As new non-text entities are identified, it is our intention to build on this file and make it universally available to our partners.
TandFmath.ent
All non-ISO math operators used in Taylor & Francis content must be identified, defined and declared in this file.
Greek Characters
The ISOGRK3 and ISOGRK4 entity sets exist in multiple forms. The files referenced in the TFJA DTD originate from the W3C website, which also supports the Math Markup Language (Version 3). The following comments apply to the version provided in this DTD.
ISOGRK1 is a set of Greek letters to be used for Greek language text (such as "&agr;").

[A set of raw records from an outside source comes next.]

Simulation summary

According to rev-vdW-DF2, the reaction 9/4 RhSi(s) + SiH3Cl(g) → 3/4 Rh3Si4(s) + 1/4 SiCl4(g) + 3/2 H2(g) (remark: not checked against measurements) has an electronic contribution to the reaction energy of -0.23 eV, a reaction free energy at 200 °C with each gas at 1 bar of -0.56 eV, a reaction free energy at 300 °C with each gas at 1 bar of -0.61 eV and a reaction free energy at 400 °C with each gas at 1 bar of -0.68 eV.
At the optB88-vdW//rev-vdW-DF2 level, the reaction Ru(cymene)(tmm)(g) + 7 N2H4(g) → Ru(s) + 14 HCN(g) + 17 H2(g) (cymene: p-cymene, tmm: trimethylenemethane) (remark: this method missed its lab check, putting depositions too far uphill) shows an electronic contribution to the reaction energy of 15.86 eV, a reaction free energy at 200 °C with each gas at 1 bar of -4.17 eV, a reaction free energy at 300 °C with each gas at 1 bar of -7.38 eV and a reaction free energy at 400 °C with each gas at 1 bar of -10.64 eV.
At the r2SCAN+rVV10//rev-vdW-DF2 level, the reaction CoH(PF3)4(g) + SiH4(g) → CoSi(s) + 4 PF3(g) + 5/2 H2(g) (remark: this method missed its lab check, putting depositions too far uphill) shows an electronic contribution to the reaction energy of 1.65 eV, a reaction free energy at 200 °C with each gas at 1 bar of -1.77 eV, a reaction free energy at 300 °C with each gas at 1 bar of -2.41 eV and a reaction free energy at 400 °C with each gas at 1 bar of -3.04 eV.
At the optB88-vdW//rev-vdW-DF2 level, the reaction Al(CH3CH(CH2)CH3)3(g) + RuCp2(g) → RuAl(s) + 2 CpH(g) + 3 CH3C(CH2)CH3(g) + 1/2 H2(g) (remark: this method missed its lab check, putting depositions too far uphill) shows an electronic contribution to the reaction energy of 0.90 eV, a reaction free energy at 200 °C with each gas at 1 bar of -2.14 eV, a reaction free energy at 300 °C with each gas at 1 bar of -2.71 eV and a reaction free energy at 400 °C with each gas at 1 bar of -3.28 eV.
According to rev-vdW-DF2, the reaction Ti(CH3CH(CH3)O)4(g) + 5 AlH3(N(CH3)3)(g) → TiAl(s) + 4 AlH2(CH3CH(CH3)O)(g) + 5 N(CH3)3(g) + 7/2 H2(g) (remark: this method missed its lab check, putting depositions too far uphill) has an electronic contribution to the reaction energy of 3.83 eV, a reaction free energy at 200 °C with each gas at 1 bar of -1.09 eV, a reaction free energy at 300 °C with each gas at 1 bar of -2.01 eV and a reaction free energy at 400 °C with each gas at 1 bar of -2.94 eV.
At the r2SCAN+rVV10//rev-vdW-DF2 level, the reaction Ni(CH2CHCH2)Cp(g) + SiH2I2(g) → NiSi(s) + 8/5 CpH(g) + 1/5 H2(g) + 2 HI(g) (remark: this method missed its lab check, putting depositions too far uphill) shows an electronic contribution to the reaction energy of 0.17 eV, a reaction free energy at 200 °C with each gas at 1 bar of -1.03 eV, a reaction free energy at 300 °C with each gas at 1 bar of -1.24 eV and a reaction free energy at 400 °C with each gas at 1 bar of -1.46 eV.
At the rev-vdW-DF2 level, the reaction Rh(CH2CHCHCH2)Cp(g) + 5/11 (CH3)3CNH2(g) → Rh(s) + 57/22 CH2CHCHCH2(g) + 5/11 HCN(g) (remark: this method missed its lab check, putting depositions too far uphill) shows an electronic contribution to the reaction energy of 1.74 eV, a reaction free energy at 200 °C with each gas at 1 bar of 0.12 eV, a reaction free energy at 300 °C with each gas at 1 bar of -0.19 eV and a reaction free energy at 400 °C with each gas at 1 bar of -0.49 eV.
According to optB88-vdW//rev-vdW-DF2, the reaction Mo(CH2CHCH2)Cp(CO)2(g) + 18 N2O(g) → Mo(s) + 10 CO2(g) + 5 H2(g) + 18 N2(g) (remark: this method missed its lab check, putting depositions too far uphill) has an electronic contribution to the reaction energy of -42.95 eV, a reaction free energy at 200 °C with each gas at 1 bar of -53.83 eV, a reaction free energy at 300 °C with each gas at 1 bar of -55.76 eV and a reaction free energy at 400 °C with each gas at 1 bar of -57.72 eV.
At the RPBE//rev-vdW-DF2 level, the reaction Ni(dmap)2(g) + 2 SiH3Cl(g) → NiSi2(s) + 2 CH3N(CH3)CH2C(CH3)O(g) + 3 H2(g) + 2 HCl(g) (dmap: 1-dimethylamino-2-propoxide) (remark: this method missed its lab check, putting depositions too far uphill) shows an electronic contribution to the reaction energy of 0.57 eV, a reaction free energy at 200 °C with each gas at 1 bar of -2.72 eV, a reaction free energy at 300 °C with each gas at 1 bar of -3.32 eV and a reaction free energy at 400 °C with each gas at 1 bar of -3.93 eV.
According to optB88-vdW//rev-vdW-DF2, the reaction 2 Ir(acac)(CO)2(g) + 11 AlH3(N(CH3)3)(g) → Ir2Al9(s) + 2 AlH2(acac)(g) + 11 N(CH3)3(g) + 4 CO(g) + 29/2 H2(g) (acac: acetylacetonate) (remark: this method missed its lab check, putting depositions too far uphill) has an electronic contribution to the reaction energy of -3.95 eV, a reaction free energy at 200 °C with each gas at 1 bar of -15.73 eV, a reaction free energy at 300 °C with each gas at 1 bar of -17.99 eV and a reaction free energy at 400 °C with each gas at 1 bar of -20.26 eV.
According to rev-vdW-DF2, the reaction Rh(acac)3(g) + Al(CH3CH(CH2)CH3)3(g) → RhAl(s) + 3 CH2CCH2(g) + 6 C2H4(g) + 6 CO(g) + 6 H2(g) (acac: acetylacetonate) (remark: this method missed its lab check, putting depositions too far uphill) has an electronic contribution to the reaction energy of 18.09 eV, a reaction free energy at 200 °C with each gas at 1 bar of 1.98 eV, a reaction free energy at 300 °C with each gas at 1 bar of -0.87 eV and a reaction free energy at 400 °C with each gas at 1 bar of -3.70 eV.
According to r2SCAN+rVV10//rev-vdW-DF2, the reaction 2 Ni(CH2CHCH2)Cp(g) + 1/2 Si2Cl6(g) + 7/2 H2(g) → Ni2Si(s) + 2 CpH(g) + 2 CH3CHCH2(g) + 3 HCl(g) (remark: this method missed its lab check, putting depositions too far uphill) has an electronic contribution to the reaction energy of -1.28 eV, a reaction free energy at 200 °C with each gas at 1 bar of -2.10 eV, a reaction free energy at 300 °C with each gas at 1 bar of -2.34 eV and a reaction free energy at 400 °C with each gas at 1 bar of -2.56 eV.
According to rev-vdW-DF2, the reaction MoCl5(g) + Si2Cl6(g) + 11/2 H2(g) → MoSi2(s) + 11 HCl(g) (remark: this method missed its lab check, putting depositions too far uphill) has an electronic contribution to the reaction energy of 3.60 eV, a reaction free energy at 200 °C with each gas at 1 bar of 1.19 eV, a reaction free energy at 300 °C with each gas at 1 bar of 0.69 eV and a reaction free energy at 400 °C with each gas at 1 bar of 0.20 eV.
At the RPBE//rev-vdW-DF2 level, the reaction TaF5(g) + 13/4 SiH3CH3(g) → TaSi2(s) + 5/4 SiF4(g) + 13/4 H2(g) + 13/4 CH4(g), per TaF5 consumed (remark: this method missed its lab check, putting depositions too far uphill) shows an electronic contribution to the reaction energy of -2.94 eV, a reaction free energy at 200 °C with each gas at 1 bar of -4.28 eV, a reaction free energy at 300 °C with each gas at 1 bar of -4.57 eV and a reaction free energy at 400 °C with each gas at 1 bar of -4.86 eV.
At the r2SCAN+rVV10//rev-vdW-DF2 level, the reaction Cu(hfac)2(g) + 2 Al(CH3CH(CH2)CH3)3(g) → CuAl2(s) + 3/2 CF3CHCHC(CF3)O(g) + 6 CH3C(CH2)CH3(g) + HCHO(g) + 3/2 CO(g) + 3 HF(g) (hfac: hexafluoroacetylacetonate) (remark: this method missed its lab check, putting depositions too far uphill) shows an electronic contribution to the reaction energy of 5.06 eV, a reaction free energy at 200 °C with each gas at 1 bar of -3.44 eV, a reaction free energy at 300 °C with each gas at 1 bar of -5.07 eV and a reaction free energy at 400 °C with each gas at 1 bar of -6.68 eV.
At the optB88-vdW//rev-vdW-DF2 level, the reaction NbH3Cp2(g) + 2 SiH4(g) → NbSi2(s) + 5 C2H2(g) + 11/2 H2(g) (remark: this method missed its lab check, putting depositions too far uphill) shows an electronic contribution to the reaction energy of 9.76 eV, a reaction free energy at 200 °C with each gas at 1 bar of 4.00 eV, a reaction free energy at 300 °C with each gas at 1 bar of 2.93 eV and a reaction free energy at 400 °C with each gas at 1 bar of 1.84 eV.
At the r2SCAN+rVV10//rev-vdW-DF2 level, the reaction B2H6(g) → 2 B(s) + 3 H2(g) (remark: not checked against measurements) shows an electronic contribution to the reaction energy of 0.07 eV, a reaction free energy at 200 °C with each gas at 1 bar of -1.22 eV, a reaction free energy at 300 °C with each gas at 1 bar of -1.42 eV and a reaction free energy at 400 °C with each gas at 1 bar of -1.63 eV.
At the optB88-vdW//rev-vdW-DF2 level, the reaction Pt(PF3)4(g) + 2 SiH3Cl(g) → PtSi(s) + 4 PF3(g) + SiCl2(g) + 3 H2(g) (remark: this method missed its lab check, putting depositions too far uphill) shows an electronic contribution to the reaction energy of 1.58 eV, a reaction free energy at 200 °C with each gas at 1 bar of -2.19 eV, a reaction free energy at 300 °C with each gas at 1 bar of -2.89 eV and a reaction free energy at 400 °C with each gas at 1 bar of -3.58 eV.
According to r2SCAN+rVV10//rev-vdW-DF2, the reaction IrH(PF3)4(g) + 1/2 Si2H6(g) → IrSi(s) + 4 PF3(g) + 2 H2(g) (remark: this method missed its lab check, putting depositions too far uphill) has an electronic contribution to the reaction energy of 1.36 eV, a reaction free energy at 200 °C with each gas at 1 bar of -2.04 eV, a reaction free energy at 300 °C with each gas at 1 bar of -2.67 eV and a reaction free energy at 400 °C with each gas at 1 bar of -3.30 eV.
According to optB88-vdW//rev-vdW-DF2, the reaction 5 TaF5(g) + 25/4 N2H4(g) → Ta5N6(s) + 13/4 N2(g) + 25 HF(g) (remark: this method missed its lab check, putting depositions too far uphill) has an electronic contribution to the reaction energy of 12.26 eV, a reaction free energy at 200 °C with each gas at 1 bar of 0.71 eV, a reaction free energy at 300 °C with each gas at 1 bar of -1.39 eV and a reaction free energy at 400 °C with each gas at 1 bar of -3.53 eV.
According to r2SCAN+rVV10//rev-vdW-DF2, the reaction ScCp3(g) + 6 [AlH(CH3)2]2(g) → Al3Sc(s) + 3 AlCp(g) + 6 Al(CH3)3(g) + 3 H2(g) + 6 CH4(g) (remark: this method missed its lab check, putting depositions too far uphill) has an electronic contribution to the reaction energy of 4.67 eV, a reaction free energy at 200 °C with each gas at 1 bar of -2.32 eV, a reaction free energy at 300 °C with each gas at 1 bar of -3.75 eV and a reaction free energy at 400 °C with each gas at 1 bar of -5.15 eV.
At the rev-vdW-DF2 level, the reaction 3/2 Rh(s) + O3(g) → 3/2 RhO2(s) (remark: not checked against measurements) shows an electronic contribution to the reaction energy of -5.55 eV, a reaction free energy at 200 °C with each gas at 1 bar of -4.43 eV, a reaction free energy at 300 °C with each gas at 1 bar of -4.21 eV and a reaction free energy at 400 °C with each gas at 1 bar of -3.99 eV.
According to optB88-vdW//rev-vdW-DF2, the Ir deposition reaction Ir(CH2CHCH2)3 (g) + 51/2 O3 (g) → Ir (s) + 9 CO2 (g) + 51/2 O2 (g) + 15/2 H2O (g) (remark: this method missed its lab check, putting depositions too far uphill) has an electronic contribution to the reaction energy of -89.44 eV, a reaction free energy at 200 °C with each gas at 1 bar of -99.66 eV, a reaction free energy at 300 °C with each gas at 1 bar of -101.89 eV and a reaction free energy at 400 °C with each gas at 1 bar of -104.07 eV.
At the RPBE//rev-vdW-DF2 level, the reaction [ScCl3]2(g) → 2 ScCl3(s) (remark: this method missed its lab check, putting depositions too far uphill) shows an electronic contribution to the reaction energy of -0.75 eV, a reaction free energy at 200 °C with each gas at 1 bar of 0.51 eV, a reaction free energy at 300 °C with each gas at 1 bar of 0.75 eV and a reaction free energy at 400 °C with each gas at 1 bar of 1.00 eV.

ISOGRK2 contains the accented forms of some of the letters that may be needed in Greek text.
ISOGRK3 is a set of Greek letters for use as symbols in technical contexts (such as "&alpha"). Unlike ISOGRK1, this does not contain the full alphabet, but only those letters where the symbols are different from letters in the Latin alphabet (thus capital alpha is missing from this set; as a symbol it would not be distinguishable from the letter "A").
ISOGRK4 is a set of emboldened versions of the symbols in ISOGRK3.
To fit with normal conventions in mathematical typesetting, the ISOGRK3 symbols should be rendered in a sloping font to fit in with the italic characters from the Latin alphabet used for mathematical variables. The bold Greek symbols of ISOGRK4 would be more normally rendered upright.
Thus, in Greek text, use "&agr;" to represent alpha, use italic "&agr;" to represent italic alpha, use bold "&agr;" to represent bold alpha, and use bolditalic "&agr;" to represent bold italic alpha.
In Mathematics, use "α" to represent alpha (italicization implied) (do not use italic "α"), use "&b.alpha;" to represent bold alpha, and use italic "&b.alpha" to represent bold italic alpha. In the unlikely event that an upright non-bold alpha is needed in mathematical work, use "&agr;".
The one exception to this rule is that the "mu" used to represent "micro" in such contexts as unit abbreviations (which ought to be printed as an upright "mu", but rarely is), has its own entity in ISONUM ("µ"), which should be used in preference to "μ" or "&mgr;". For example "mmol" should be coded as µ mol (not "μ" mol).